**Text section**
────────

Meet Siddhesh Lad, the Mumbai Indians batsman who is ready for the next step

Scan the Mumbai Indians IPL roster and you will find the name of a certain Siddhesh Lad in it. The name might not have gained national prominence so far, but ask his Mumbai Ranji teammates about him and the words of praise don’t stop flowing. It is quite possible that in the future, the whole country will wax lyrical about him.

Representing the country is what Mumbai’s 24-year-old lower middle order batsman, Siddhesh Lad dreams of. Lad doesn’t possess the biggest frame, but he’s used to punching above his weight. His father, Dinesh Lad, who not only coached Siddhesh but Rohit Sharma as well, enrolled his son into Praveen Amre’s Shivaji Park Gymkhana Academy. In no time at all, Siddhesh was playing in the under-14s at the age of 10.

“He (Amre) liked my talent,” says Lad. “It was a great experience. I’ve learned a lot from Praveen sir. I still talk to him sometimes when I meet him. Technique-wise, he is very good. Players like Ajinkya Rahane, Robin Uthappa are his regular students, so yes, it was a great experience to work with him.”

Honing his skills at the Shivaji Park Gymkhana, word began to get around of a lad named Lad in the grass-root cricket circles. School cricket transitioned into college cricket, with Siddhesh playing for Rizvi College. He recalls that one of the first tournaments to give him a platform at that level was Red Bull Campus Cricket.

────────

**Work to complete**
[A] Using the Siddhesh Lad profile, answer these questions:
(i) Which academy did Dinesh Lad enroll his son into?
(ii) Which college did Siddhesh Lad play for?
(iii) At what age was Siddhesh Lad playing in the under-14s?
[B] Say whether each statement agrees with the Siddhesh Lad profile:
(i) Siddhesh Lad is a top-order batsman.
(ii) Dinesh Lad coached Rohit Sharma.
(iii) Red Bull Campus Cricket was one of the first tournaments to give Siddhesh Lad a platform at the college level.

**Dataset section**
────────

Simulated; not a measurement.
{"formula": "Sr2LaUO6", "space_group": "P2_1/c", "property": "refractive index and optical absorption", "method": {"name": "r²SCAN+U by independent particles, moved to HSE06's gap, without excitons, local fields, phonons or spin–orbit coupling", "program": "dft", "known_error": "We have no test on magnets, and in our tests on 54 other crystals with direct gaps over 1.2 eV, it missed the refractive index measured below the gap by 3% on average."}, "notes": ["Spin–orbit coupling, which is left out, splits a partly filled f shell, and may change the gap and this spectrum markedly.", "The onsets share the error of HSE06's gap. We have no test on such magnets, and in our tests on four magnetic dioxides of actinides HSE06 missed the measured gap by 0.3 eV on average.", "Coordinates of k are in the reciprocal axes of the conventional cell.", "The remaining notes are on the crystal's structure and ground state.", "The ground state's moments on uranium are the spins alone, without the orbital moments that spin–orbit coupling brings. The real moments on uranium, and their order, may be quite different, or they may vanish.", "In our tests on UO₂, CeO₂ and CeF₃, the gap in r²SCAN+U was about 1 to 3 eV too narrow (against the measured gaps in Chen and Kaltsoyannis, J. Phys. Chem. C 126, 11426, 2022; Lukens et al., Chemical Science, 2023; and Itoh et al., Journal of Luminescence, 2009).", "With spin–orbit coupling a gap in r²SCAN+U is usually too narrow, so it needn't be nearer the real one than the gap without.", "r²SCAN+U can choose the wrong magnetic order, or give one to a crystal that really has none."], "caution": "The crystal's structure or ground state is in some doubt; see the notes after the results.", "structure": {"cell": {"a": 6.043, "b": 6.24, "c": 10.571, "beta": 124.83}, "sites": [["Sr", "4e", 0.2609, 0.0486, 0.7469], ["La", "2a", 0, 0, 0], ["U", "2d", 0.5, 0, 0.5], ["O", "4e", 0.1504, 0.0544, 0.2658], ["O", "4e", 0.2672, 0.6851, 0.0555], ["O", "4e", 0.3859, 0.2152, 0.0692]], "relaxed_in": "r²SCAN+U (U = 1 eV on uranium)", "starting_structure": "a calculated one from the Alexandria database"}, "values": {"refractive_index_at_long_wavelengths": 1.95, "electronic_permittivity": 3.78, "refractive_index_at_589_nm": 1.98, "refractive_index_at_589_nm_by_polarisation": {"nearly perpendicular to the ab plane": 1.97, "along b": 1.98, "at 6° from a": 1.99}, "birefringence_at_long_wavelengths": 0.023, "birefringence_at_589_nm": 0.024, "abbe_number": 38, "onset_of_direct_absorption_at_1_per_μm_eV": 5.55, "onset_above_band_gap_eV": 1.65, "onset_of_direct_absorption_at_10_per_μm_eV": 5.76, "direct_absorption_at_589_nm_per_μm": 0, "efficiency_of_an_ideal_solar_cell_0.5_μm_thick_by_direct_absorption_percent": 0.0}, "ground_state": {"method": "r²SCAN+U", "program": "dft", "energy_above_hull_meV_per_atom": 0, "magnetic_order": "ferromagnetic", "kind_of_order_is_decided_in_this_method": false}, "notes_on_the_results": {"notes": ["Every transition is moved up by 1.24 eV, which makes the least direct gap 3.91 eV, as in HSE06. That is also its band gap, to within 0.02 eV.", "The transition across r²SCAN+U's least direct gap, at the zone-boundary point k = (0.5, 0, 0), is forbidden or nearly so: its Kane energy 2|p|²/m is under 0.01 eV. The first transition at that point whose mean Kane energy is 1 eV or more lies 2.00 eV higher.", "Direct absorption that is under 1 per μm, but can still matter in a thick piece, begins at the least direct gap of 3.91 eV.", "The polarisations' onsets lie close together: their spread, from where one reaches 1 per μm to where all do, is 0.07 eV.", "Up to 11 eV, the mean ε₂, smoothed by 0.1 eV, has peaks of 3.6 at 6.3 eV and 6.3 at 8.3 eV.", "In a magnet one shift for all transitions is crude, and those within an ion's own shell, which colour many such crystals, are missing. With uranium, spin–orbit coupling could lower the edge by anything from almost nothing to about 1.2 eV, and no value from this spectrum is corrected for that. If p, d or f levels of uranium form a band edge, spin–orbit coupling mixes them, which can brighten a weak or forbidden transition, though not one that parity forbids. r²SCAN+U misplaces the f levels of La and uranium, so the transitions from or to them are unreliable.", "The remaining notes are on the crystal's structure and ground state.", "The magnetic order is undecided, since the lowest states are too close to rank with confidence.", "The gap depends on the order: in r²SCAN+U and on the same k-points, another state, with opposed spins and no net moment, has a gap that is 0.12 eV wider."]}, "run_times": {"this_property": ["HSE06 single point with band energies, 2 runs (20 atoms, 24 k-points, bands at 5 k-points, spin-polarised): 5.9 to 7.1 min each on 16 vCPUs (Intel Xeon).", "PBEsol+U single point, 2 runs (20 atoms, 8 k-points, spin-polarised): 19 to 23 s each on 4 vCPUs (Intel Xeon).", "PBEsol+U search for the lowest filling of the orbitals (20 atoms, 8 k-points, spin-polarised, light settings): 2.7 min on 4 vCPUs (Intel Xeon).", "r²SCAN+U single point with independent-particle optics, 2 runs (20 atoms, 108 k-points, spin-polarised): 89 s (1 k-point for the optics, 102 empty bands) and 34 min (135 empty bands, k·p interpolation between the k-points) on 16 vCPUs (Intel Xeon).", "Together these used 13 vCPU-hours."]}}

────────

**Numbered responses**
[A]
(i) Praveen Amre's Shivaji Park Gymkhana Academy
(ii) Rizvi College
(iii) 10

[B]
(i) No: "Mumbai’s 24-year-old lower middle order batsman, Siddhesh Lad"
(ii) Yes: "who not only coached Siddhesh but Rohit Sharma as well"
(iii) Yes: "one of the first tournaments to give him a platform at that level was Red Bull Campus Cricket"